- **Task requirements**: Starting at the line that holds "Na$_2$CaCdSb$_2$ & Pmc2$_1$, #26" and stopping at the line that holds "Rb2MoS3 & Cmcm & DFT-HSE06 & 1.27 \\", restate the records below word for word, with both of those lines included.

(Data provided)

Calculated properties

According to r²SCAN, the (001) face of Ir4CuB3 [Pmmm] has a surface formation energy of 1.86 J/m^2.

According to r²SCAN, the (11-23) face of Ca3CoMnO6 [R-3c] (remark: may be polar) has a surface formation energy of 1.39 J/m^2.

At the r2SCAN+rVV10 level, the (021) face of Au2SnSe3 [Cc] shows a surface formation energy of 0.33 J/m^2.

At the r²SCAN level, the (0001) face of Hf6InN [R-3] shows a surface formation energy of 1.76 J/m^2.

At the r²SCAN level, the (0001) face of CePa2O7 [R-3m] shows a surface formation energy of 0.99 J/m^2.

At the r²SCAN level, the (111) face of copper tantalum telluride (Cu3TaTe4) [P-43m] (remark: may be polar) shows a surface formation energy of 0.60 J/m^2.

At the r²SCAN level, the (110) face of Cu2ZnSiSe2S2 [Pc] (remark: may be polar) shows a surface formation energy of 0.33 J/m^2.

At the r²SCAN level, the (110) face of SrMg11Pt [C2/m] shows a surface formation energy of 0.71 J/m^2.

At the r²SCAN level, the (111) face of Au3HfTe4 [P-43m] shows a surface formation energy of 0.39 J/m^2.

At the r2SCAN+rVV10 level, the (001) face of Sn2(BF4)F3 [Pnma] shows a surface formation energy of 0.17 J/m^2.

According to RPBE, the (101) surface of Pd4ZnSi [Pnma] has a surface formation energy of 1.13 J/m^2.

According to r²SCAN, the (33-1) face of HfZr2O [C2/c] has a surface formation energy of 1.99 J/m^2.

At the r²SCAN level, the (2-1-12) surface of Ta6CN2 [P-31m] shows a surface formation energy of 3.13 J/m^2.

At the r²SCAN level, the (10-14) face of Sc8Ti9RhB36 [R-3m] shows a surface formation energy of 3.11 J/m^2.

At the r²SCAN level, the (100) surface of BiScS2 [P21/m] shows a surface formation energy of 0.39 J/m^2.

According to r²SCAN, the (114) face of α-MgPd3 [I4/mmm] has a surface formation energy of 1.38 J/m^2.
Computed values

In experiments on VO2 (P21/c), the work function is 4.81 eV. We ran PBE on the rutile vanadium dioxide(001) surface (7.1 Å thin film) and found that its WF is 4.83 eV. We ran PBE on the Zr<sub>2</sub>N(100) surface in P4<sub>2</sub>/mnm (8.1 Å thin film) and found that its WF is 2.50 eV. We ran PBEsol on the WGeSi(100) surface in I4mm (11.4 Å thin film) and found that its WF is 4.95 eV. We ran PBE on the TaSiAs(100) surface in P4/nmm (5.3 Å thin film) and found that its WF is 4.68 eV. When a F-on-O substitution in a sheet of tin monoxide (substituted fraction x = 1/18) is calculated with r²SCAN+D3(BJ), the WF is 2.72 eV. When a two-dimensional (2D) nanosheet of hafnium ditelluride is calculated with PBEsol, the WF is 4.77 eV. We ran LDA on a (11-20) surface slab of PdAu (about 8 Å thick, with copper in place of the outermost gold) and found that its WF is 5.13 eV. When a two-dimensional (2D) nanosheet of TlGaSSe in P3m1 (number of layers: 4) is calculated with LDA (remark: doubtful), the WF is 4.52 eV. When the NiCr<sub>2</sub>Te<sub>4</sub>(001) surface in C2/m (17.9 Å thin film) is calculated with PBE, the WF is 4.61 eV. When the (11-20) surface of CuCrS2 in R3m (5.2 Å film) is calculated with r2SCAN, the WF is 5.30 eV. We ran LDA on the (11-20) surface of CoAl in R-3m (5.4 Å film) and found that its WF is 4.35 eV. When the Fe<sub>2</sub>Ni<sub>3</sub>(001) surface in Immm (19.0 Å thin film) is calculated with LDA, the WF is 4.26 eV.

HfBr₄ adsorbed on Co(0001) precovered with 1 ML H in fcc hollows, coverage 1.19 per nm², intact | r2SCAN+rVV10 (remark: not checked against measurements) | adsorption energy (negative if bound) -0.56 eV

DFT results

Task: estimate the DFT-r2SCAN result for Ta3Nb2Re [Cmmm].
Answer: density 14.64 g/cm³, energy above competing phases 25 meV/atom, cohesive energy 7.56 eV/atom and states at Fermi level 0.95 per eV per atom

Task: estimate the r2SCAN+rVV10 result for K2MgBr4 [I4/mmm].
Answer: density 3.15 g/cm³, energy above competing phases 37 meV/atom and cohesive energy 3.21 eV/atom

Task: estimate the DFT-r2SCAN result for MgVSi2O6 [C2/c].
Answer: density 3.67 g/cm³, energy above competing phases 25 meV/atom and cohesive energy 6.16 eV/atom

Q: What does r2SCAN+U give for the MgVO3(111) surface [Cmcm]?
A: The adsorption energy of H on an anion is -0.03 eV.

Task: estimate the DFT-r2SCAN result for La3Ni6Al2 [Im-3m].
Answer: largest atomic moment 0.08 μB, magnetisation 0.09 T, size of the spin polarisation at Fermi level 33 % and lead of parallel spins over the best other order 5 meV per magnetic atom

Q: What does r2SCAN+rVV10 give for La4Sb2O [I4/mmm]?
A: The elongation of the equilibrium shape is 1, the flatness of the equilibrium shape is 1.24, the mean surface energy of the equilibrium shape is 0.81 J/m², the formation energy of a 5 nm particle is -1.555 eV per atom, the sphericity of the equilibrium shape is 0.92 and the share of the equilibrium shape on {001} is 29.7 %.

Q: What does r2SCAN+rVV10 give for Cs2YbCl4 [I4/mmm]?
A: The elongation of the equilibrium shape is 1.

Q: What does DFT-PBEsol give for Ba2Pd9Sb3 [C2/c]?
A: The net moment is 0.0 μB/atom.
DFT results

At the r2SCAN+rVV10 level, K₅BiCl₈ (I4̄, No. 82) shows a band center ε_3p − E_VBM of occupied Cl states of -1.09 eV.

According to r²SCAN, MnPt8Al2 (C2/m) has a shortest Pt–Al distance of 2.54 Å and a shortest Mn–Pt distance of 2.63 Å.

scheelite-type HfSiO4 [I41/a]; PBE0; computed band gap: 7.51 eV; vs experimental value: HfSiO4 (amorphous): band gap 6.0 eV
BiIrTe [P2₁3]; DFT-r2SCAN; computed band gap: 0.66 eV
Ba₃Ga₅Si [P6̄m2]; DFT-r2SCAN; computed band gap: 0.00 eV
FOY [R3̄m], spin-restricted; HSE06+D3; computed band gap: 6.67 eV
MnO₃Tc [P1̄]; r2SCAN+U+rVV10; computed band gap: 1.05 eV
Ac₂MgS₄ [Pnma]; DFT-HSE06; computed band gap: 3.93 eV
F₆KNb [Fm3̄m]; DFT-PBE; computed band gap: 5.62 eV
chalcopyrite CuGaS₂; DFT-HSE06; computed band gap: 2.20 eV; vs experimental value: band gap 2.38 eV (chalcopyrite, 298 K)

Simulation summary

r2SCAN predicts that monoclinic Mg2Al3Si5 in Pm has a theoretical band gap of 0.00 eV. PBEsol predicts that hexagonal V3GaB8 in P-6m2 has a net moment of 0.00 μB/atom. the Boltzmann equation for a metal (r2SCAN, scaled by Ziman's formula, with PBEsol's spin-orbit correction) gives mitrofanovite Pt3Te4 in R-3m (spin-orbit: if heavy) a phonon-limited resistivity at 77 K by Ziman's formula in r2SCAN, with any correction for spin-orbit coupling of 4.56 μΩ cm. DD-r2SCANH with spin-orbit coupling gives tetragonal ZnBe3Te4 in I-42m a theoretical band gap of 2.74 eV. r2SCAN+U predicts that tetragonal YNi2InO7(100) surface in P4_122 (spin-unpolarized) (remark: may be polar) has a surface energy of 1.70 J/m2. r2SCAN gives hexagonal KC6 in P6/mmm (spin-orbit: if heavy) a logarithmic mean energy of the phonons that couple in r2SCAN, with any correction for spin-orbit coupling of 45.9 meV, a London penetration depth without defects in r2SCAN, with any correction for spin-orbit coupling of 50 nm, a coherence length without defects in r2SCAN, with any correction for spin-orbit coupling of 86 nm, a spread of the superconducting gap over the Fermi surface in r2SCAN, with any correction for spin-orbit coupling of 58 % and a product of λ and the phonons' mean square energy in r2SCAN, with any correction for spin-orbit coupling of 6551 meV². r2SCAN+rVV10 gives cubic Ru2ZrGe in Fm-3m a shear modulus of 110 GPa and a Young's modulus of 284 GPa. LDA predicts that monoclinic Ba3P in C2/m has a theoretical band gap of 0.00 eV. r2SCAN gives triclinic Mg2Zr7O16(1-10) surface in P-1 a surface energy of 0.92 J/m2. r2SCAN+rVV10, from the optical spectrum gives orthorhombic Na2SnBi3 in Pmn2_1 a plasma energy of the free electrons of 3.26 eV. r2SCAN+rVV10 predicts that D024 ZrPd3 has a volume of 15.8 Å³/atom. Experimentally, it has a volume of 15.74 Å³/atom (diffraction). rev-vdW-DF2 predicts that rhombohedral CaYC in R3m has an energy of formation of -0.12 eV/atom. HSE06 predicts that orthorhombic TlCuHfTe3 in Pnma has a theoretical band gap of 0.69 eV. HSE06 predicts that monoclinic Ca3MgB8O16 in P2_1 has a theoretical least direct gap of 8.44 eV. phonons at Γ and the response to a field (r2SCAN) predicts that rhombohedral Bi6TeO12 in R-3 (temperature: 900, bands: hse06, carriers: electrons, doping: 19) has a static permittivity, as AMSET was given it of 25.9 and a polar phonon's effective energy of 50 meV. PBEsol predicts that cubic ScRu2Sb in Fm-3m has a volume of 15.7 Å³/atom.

(End Data provided)
(Data provided)

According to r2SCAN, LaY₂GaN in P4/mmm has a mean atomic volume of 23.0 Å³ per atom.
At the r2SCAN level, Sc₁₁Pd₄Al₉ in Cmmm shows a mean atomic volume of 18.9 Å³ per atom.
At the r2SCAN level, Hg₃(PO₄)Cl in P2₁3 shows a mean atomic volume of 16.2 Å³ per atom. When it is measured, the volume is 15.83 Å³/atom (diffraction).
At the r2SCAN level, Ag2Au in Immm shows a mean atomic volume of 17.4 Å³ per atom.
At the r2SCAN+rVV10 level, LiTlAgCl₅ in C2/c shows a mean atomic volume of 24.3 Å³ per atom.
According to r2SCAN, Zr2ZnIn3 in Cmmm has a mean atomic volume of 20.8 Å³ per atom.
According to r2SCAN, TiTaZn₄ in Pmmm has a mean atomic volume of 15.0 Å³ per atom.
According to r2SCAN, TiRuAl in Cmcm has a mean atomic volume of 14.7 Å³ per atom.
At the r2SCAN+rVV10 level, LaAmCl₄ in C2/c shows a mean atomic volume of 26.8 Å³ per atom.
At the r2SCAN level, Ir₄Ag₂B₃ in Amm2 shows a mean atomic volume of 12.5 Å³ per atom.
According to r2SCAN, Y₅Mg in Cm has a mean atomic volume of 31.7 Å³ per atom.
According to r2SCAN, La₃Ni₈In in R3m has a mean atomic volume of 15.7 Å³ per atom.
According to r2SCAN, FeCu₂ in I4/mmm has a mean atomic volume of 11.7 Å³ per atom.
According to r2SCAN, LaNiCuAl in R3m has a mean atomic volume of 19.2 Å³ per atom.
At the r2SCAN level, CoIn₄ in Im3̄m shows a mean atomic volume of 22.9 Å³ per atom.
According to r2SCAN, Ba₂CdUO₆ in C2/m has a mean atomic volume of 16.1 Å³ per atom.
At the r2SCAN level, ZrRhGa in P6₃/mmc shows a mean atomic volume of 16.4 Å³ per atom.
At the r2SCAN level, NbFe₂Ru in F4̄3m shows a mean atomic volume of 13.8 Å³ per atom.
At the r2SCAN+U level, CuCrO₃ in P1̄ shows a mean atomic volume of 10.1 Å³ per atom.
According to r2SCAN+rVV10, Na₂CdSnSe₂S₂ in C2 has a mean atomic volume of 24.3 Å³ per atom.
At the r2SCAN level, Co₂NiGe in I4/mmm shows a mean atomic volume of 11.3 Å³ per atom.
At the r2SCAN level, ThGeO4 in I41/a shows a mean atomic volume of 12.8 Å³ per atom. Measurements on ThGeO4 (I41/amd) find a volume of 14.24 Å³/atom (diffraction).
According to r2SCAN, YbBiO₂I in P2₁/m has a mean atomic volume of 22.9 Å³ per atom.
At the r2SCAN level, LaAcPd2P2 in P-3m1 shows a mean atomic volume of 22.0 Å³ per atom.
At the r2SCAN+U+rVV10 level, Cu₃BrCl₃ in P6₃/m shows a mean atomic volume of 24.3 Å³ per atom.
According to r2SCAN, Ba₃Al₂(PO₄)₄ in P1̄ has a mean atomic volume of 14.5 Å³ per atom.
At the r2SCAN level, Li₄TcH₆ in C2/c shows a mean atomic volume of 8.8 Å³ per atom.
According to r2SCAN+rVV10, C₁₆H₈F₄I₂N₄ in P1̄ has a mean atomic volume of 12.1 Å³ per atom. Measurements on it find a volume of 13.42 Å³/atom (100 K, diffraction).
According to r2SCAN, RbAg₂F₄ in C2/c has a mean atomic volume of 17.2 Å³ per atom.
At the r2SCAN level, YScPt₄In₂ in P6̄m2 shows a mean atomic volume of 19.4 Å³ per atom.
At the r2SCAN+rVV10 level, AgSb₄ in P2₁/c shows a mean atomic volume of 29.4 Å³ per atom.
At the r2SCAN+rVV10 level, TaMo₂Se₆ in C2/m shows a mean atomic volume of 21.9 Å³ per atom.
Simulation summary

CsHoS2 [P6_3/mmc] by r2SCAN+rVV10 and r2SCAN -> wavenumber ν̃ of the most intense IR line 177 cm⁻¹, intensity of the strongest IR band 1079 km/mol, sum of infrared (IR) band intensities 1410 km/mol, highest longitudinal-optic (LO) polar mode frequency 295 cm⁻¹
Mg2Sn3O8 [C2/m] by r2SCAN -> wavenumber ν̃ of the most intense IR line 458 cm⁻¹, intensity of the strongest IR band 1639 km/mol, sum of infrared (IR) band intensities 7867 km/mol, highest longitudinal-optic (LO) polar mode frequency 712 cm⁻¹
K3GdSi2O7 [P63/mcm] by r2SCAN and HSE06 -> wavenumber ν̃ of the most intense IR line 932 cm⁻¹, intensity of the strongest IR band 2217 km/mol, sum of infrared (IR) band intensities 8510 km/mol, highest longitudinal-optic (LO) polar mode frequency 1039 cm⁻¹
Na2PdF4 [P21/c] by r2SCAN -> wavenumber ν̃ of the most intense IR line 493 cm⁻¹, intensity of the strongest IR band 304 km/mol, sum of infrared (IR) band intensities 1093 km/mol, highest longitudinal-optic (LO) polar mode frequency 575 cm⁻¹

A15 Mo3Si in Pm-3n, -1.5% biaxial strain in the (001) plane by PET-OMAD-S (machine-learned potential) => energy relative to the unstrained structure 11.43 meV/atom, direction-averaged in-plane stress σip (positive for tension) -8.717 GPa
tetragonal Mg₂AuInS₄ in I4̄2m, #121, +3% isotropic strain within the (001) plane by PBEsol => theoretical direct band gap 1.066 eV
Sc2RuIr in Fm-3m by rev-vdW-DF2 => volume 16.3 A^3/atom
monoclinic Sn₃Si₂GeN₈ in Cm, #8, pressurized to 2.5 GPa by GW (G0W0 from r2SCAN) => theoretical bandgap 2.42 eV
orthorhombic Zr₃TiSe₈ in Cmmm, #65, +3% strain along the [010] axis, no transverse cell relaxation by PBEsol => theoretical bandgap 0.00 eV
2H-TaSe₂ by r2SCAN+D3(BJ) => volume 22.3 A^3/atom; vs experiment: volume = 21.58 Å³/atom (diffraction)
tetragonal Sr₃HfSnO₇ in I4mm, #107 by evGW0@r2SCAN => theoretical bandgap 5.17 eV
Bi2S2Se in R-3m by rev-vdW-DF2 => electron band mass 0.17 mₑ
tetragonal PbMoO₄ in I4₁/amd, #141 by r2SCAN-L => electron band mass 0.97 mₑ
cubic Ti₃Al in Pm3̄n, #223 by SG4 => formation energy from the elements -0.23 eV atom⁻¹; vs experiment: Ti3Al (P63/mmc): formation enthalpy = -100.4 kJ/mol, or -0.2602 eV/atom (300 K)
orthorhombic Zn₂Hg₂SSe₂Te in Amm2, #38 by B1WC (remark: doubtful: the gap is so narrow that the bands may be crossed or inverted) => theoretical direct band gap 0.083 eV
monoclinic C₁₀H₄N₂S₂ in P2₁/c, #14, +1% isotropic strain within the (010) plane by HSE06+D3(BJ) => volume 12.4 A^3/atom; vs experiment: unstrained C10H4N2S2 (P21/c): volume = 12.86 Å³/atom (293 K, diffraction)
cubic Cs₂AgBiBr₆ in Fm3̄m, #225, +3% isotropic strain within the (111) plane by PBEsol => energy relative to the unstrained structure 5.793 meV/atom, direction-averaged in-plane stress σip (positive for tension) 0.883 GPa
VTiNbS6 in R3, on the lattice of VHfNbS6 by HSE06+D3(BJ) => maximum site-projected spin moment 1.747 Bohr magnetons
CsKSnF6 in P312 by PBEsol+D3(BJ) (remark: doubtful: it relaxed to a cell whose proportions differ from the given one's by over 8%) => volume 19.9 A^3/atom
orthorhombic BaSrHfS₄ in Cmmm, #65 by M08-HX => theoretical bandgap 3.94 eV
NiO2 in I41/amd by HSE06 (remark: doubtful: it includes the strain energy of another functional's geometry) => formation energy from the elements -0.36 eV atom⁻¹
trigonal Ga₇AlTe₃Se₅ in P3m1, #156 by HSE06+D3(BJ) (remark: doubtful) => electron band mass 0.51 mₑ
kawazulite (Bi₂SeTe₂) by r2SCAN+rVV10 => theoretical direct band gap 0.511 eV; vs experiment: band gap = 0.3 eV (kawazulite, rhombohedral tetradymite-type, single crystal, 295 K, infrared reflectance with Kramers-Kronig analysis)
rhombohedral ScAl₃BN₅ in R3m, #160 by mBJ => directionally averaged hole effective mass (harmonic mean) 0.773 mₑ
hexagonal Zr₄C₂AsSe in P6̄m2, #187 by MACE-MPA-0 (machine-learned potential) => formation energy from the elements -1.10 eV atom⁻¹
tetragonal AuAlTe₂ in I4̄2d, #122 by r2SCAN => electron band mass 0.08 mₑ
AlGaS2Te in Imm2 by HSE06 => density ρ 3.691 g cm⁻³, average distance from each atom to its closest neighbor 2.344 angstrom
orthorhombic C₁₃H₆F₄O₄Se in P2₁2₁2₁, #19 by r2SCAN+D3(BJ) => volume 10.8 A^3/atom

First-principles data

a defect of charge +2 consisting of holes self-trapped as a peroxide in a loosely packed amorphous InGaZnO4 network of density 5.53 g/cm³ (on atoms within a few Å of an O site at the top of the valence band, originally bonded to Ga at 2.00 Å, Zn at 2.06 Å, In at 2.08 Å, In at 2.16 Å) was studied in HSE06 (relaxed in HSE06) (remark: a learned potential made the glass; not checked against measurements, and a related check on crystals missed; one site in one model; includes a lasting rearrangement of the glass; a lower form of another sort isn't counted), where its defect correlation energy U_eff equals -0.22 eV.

(End Data provided)
(Data provided)

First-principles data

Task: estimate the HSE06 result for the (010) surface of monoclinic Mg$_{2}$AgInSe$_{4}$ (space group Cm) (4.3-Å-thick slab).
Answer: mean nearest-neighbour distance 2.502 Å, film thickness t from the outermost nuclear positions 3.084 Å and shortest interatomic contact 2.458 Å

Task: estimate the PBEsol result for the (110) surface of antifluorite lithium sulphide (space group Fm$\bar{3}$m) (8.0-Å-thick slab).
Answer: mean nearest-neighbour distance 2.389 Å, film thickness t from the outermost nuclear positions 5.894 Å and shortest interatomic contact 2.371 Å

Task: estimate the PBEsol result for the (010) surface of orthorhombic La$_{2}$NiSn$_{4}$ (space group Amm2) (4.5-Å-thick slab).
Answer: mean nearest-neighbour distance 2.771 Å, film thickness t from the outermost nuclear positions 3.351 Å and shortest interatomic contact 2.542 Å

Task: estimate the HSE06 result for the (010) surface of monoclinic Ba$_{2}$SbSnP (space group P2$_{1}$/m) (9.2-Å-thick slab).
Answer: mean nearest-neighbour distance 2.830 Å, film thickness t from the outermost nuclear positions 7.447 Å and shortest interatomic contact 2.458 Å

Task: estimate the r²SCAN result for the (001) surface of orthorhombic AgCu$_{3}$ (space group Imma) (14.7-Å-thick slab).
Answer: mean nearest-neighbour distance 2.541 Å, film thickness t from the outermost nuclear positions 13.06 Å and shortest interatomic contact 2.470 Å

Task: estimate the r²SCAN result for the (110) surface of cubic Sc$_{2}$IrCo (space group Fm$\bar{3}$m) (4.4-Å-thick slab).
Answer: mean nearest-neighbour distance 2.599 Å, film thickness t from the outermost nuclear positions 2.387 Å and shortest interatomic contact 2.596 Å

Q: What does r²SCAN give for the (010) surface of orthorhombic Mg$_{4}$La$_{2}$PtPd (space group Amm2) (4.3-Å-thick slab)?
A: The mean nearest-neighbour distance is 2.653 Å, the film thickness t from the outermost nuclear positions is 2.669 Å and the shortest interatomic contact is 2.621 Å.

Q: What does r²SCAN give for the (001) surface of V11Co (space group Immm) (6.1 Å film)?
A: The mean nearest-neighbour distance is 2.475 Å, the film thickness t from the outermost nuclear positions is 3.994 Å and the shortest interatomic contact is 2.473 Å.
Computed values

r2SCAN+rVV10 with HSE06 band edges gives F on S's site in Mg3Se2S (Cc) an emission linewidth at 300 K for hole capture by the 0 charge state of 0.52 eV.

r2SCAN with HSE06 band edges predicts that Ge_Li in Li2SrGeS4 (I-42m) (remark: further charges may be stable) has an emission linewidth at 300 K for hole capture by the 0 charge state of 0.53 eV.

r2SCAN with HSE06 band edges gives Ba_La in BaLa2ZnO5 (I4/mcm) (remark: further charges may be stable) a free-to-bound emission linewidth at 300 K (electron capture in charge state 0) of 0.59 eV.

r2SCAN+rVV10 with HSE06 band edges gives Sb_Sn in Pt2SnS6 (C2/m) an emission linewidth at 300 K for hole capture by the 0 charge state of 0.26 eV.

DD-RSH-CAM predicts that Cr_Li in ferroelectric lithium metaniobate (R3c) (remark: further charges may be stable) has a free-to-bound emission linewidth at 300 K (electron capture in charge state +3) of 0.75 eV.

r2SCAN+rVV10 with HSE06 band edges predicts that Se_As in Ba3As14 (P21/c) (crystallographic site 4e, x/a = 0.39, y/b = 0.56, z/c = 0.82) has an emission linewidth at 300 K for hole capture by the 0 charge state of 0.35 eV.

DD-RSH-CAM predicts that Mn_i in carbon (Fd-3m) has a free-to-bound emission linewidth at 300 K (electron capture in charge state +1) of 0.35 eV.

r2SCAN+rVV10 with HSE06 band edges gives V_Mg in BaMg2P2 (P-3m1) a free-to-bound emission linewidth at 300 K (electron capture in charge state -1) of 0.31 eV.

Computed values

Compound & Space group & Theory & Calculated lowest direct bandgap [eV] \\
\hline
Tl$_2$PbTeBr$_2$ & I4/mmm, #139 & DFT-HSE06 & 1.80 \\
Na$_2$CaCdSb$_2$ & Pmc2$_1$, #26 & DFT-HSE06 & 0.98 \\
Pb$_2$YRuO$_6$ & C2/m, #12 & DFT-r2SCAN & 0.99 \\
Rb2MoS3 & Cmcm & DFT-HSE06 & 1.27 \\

(End Data provided)

- **Result**:
Na$_2$CaCdSb$_2$ & Pmc2$_1$, #26 & DFT-HSE06 & 0.98 \\
Pb$_2$YRuO$_6$ & C2/m, #12 & DFT-r2SCAN & 0.99 \\
Rb2MoS3 & Cmcm & DFT-HSE06 & 1.27 \\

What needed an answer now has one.